The National Assembly remains the only viable path for those who believe in restructuring, because it is only by legislation that things will change except the people want to go to war; and no one is talking about that.

Why do you think the calls for restructuring have become rather stringent now?

The call for restructuring has never stopped as a matter of fact it goes on every day. But if there is a new impetus to it, now, it is because they, the perpetrators have realised, like everyone else that it is the only thing to be done for Nigeria to survive; otherwise Nigeria will disintegrate. They have also seen that if there is a disintegration of the country, there will be a human disaster in the North. There is no other area in the world that is as landlocked as Northern Nigeria; they have no access to the sea. It will be unlike during the Nigerian/Biafra civil war when there was a conspiracy against Eastern Nigeria as the Yoruba, Ijaw and the others surrounding the East aligned with the north.

They have also seen the backlash following the threat and exit order issued by northern youth groups to the Igbo to leave the North by October 1, 2017.  Some ethnic nationalities have not taken the order as just a threat against the Igbo alone. The Yoruba are talking of the Odu’a Republic, the militant groups in the Niger Delta in response to that order have also promised to declare their own republic while the Middle Belt have said that they will go with the Igbo. What is left? This must have jolted some voices to revisit the gospel of restructuring. It is ironic that even the northern youths called for a referendum for Biafra, without realizing that it will not work because it will take some restructuring for a referendum to be realised. So if they are talking of restructuring now, it is because the stark reality is staring all of them in the face; there is a need to change things.

 

Where do you see the South East particularly in this call for restructuring?

It leaves the South East better off. The Igbo are spread all over the country. If you give a Nigerian the latitude, freedom, space to develop at his own pace, the Igbo man will prosper. It is the difficult environment we have all found ourselves that has led the Igbo man to migrate to different parts of the world and they are doing very well.

Should the desire for Biafra be discarded, seeing how the quest is possibly estranging the Igbo from the larger Nigeria as it easily evokes violence, war, secession?

No, the quest for Biafra should not be discarded. It is the only thing that will keep Nigeria conscious of the fact that Igbo people have options. The issue of Biafra should and will always be in the front burner; it will only recede as the issues that brought about the agitation are addressed.

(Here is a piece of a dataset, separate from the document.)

DFT results

At the PBE level, Mo3ReS5Se3 in P3m1 (biaxial ε_∥ = -0.8%, (0001) plane) (remark: doubtful: the cells may be in different spin or electronic states, so their differences needn't come from the stated change) shows a density of states within about 0.4 eV of the Fermi energy of 0.254 states/eV per atom. According to PBE, Cu4V3Sn4 in Immm has a magnetic moment per atom of 0.59 μB/atom. At the r2SCAN level, B2 NiMn in Pm-3m (on the lattice of NiAl) shows a density of states within about 0.2 eV of the Fermi energy of 0.523 states/eV per atom, a spin polarisation of the electronic states near the Fermi level of -43.46 % and a largest on-site spin moment of 3.794 Bohr magnetons. At the LDA level, face-centered cubic Ta shows a density of states within about 0.2 eV of the Fermi energy of 1.206 states/eV per atom and an average electron speed at the Fermi level of 5.833 10⁵ m/s. According to GW (G0W0 from LDA), GeO4Si in Cmmm (uniaxial strain ε = +2% along [010]) has a calculated min. direct gap of 5.267 eV. According to PBEsol, CaV2O6 in C2/m (-0.5% uniaxial strain along [001]) (remark: doubtful) has a unit cell dimension a of 10.34 Å. As measured, CaV2O6 (C2/m) has a = 10.049, b = 3.671, c = 7.033 Å (powder XRD, on the paper's own axes). According to SevenNet-l3i5 (machine-learned potential), HfO9Pb3Ti2 in P-3m1 has an atomic volume of 13.3 Å³/atom. At the LDA level, O4ScTa in P-4m2 shows a calculated min. direct gap of 2.883 eV. At the PBE level, CsCl-type MgY shows an elastic constant C44 of 37.54 GPa and a Poisson's ratio ν_H in the Hill approximation of 0.290. In experiments on it, the C44 is 39 GPa. According to PBE, double perovskite Ba2CuO6W (remark: doubtful: the run may have ended in a false, metastable or unconverged electronic or spin state) has a magnetic moment per atom of 0.00 μB/atom. At the LDA level, InO4ScZn in R3m (biaxial ε_∥ = +1%, (0001) plane) shows an electron effective mass m* of 0.26 mₑ. At the GFN1-xTB (tight binding) level, PbGe9 in Imm2 shows a density of states within about 0.2 eV of the Fermi energy of 0.045 states/eV per atom, a Hill shear modulus of 29.19 GPa, an E_VRH of 76.13 GPa, a Poisson's ratio ν_H in the Hill approximation of 0.304, a longitudinal sound velocity v_l (polycrystalline) of 4.321 km s⁻¹ and a v_t (polycrystal) of 2.292 km s⁻¹. According to PBEsol, ScCu2InO4 in C2/m (+3.6% biaxial strain in the (100) plane) has a calculated min. direct gap of 1.221 eV. According to r2SCAN, NiAs-type CrTe (uniaxial strain ε = -1% along [11-20]) has a magnetic moment per atom of 2.00 μB/atom. Experiment gives unstrained CrTe (hexagonal pyrrhotite structure, P63/mmc) a saturation moment per atom of 1.2 μB (0 K). At the PBEsol level, Cu2ZnGeTe4 in I-42m shows an atomic volume of 26.6 Å³/atom. According to GW (G0W0 from PBE), MgS2 in R-3m (input structure in space group R-3m) has a calculated band gap E_g of 2.33 eV. At the CHGNet 0.3.0 (machine-learned potential) level, Mg4O8SnTi in F-43m (sheared by +1.5% between the [110] and [001] axes) shows an E_strained − E_unstrained of 0.411 meV atom⁻¹ and a shear stress σ_s of 0.797 GPa. According to GFN1-xTB (tight binding), Al5As2P3 in R3m has an atomic volume of 21.5 Å³/atom. At the PBEsol level, Ge2Pd3PtSi2 in Pm (uniaxial strain ε = +1% along [100]) shows an atomic volume of 15.3 Å³/atom. At the WC level, BrGeI2Rb in Cm shows a calculated min. direct gap of 0.753 eV. According to PBE, O8SiSn3 in Cmmm (remark: doubtful) has an average electronic part of the relative permittivity of 4.519 and a direction-averaged n(0) of 2.126. At the PET-OMat-S (machine-learned potential) level, Ge3N4 in P31c shows an atomic volume of 12.8 Å³/atom. At the PBE level, Hf2MoSi2Ti in P21/m (biaxial ε_∥ = +1.2%, (010) plane) shows a density of states within about 0.4 eV of the Fermi energy of 0.597 states/eV per atom, a spin polarisation of the electronic states near the Fermi level of -10.13 %, a largest on-site spin moment of 0.275 Bohr magnetons, an E_strained − E_unstrained of 3.774 meV atom⁻¹ and an average of the two in-plane principal stresses (tension taken as positive) of 2.877 GPa. According to PET-OMat-S (machine-learned potential), CGe5Si4Zr2 in P3m1 has an enthalpy of formation of 0.27 eV/atom.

Take for an example, Ethiopia, a country mired in inter-ethnic war for decades. As part of efforts to end the war, they drew up a new constitution after a reconciliation of all the ethnic nationalities. And in the negotiations, Section 31 of the Ethiopian Constitution, provided an exit clause. The clause noted that if at any point in time an ethnic nationality feels it wants to exit the Republic of Ethiopia, it will apply and there will be a plebiscite. And if a majority of the people vote in favour of the exit, then the ethnic group will exit. Incidentally, since that constitution was adopted, no ethnic nationality in Ethiopia has attempted to invoke that constitutional provision. The reason is that the government of Ethiopia, at every point in time, is conscious of the fact that the ethnic nationalities have options and so there is fairness, justice in governance and there is a sense of belonging as no one wants to leave, because they are happy.

It makes us look stupid before the civilized world when we say that Nigeria’s unity is non-negotiable, indivisible, etc. Even marriage, the oldest human institution in the world, daily undergoes various levels of negotiations between the parties involved in order for the union to survive. We should renegotiate our coexistence in order to have a better country.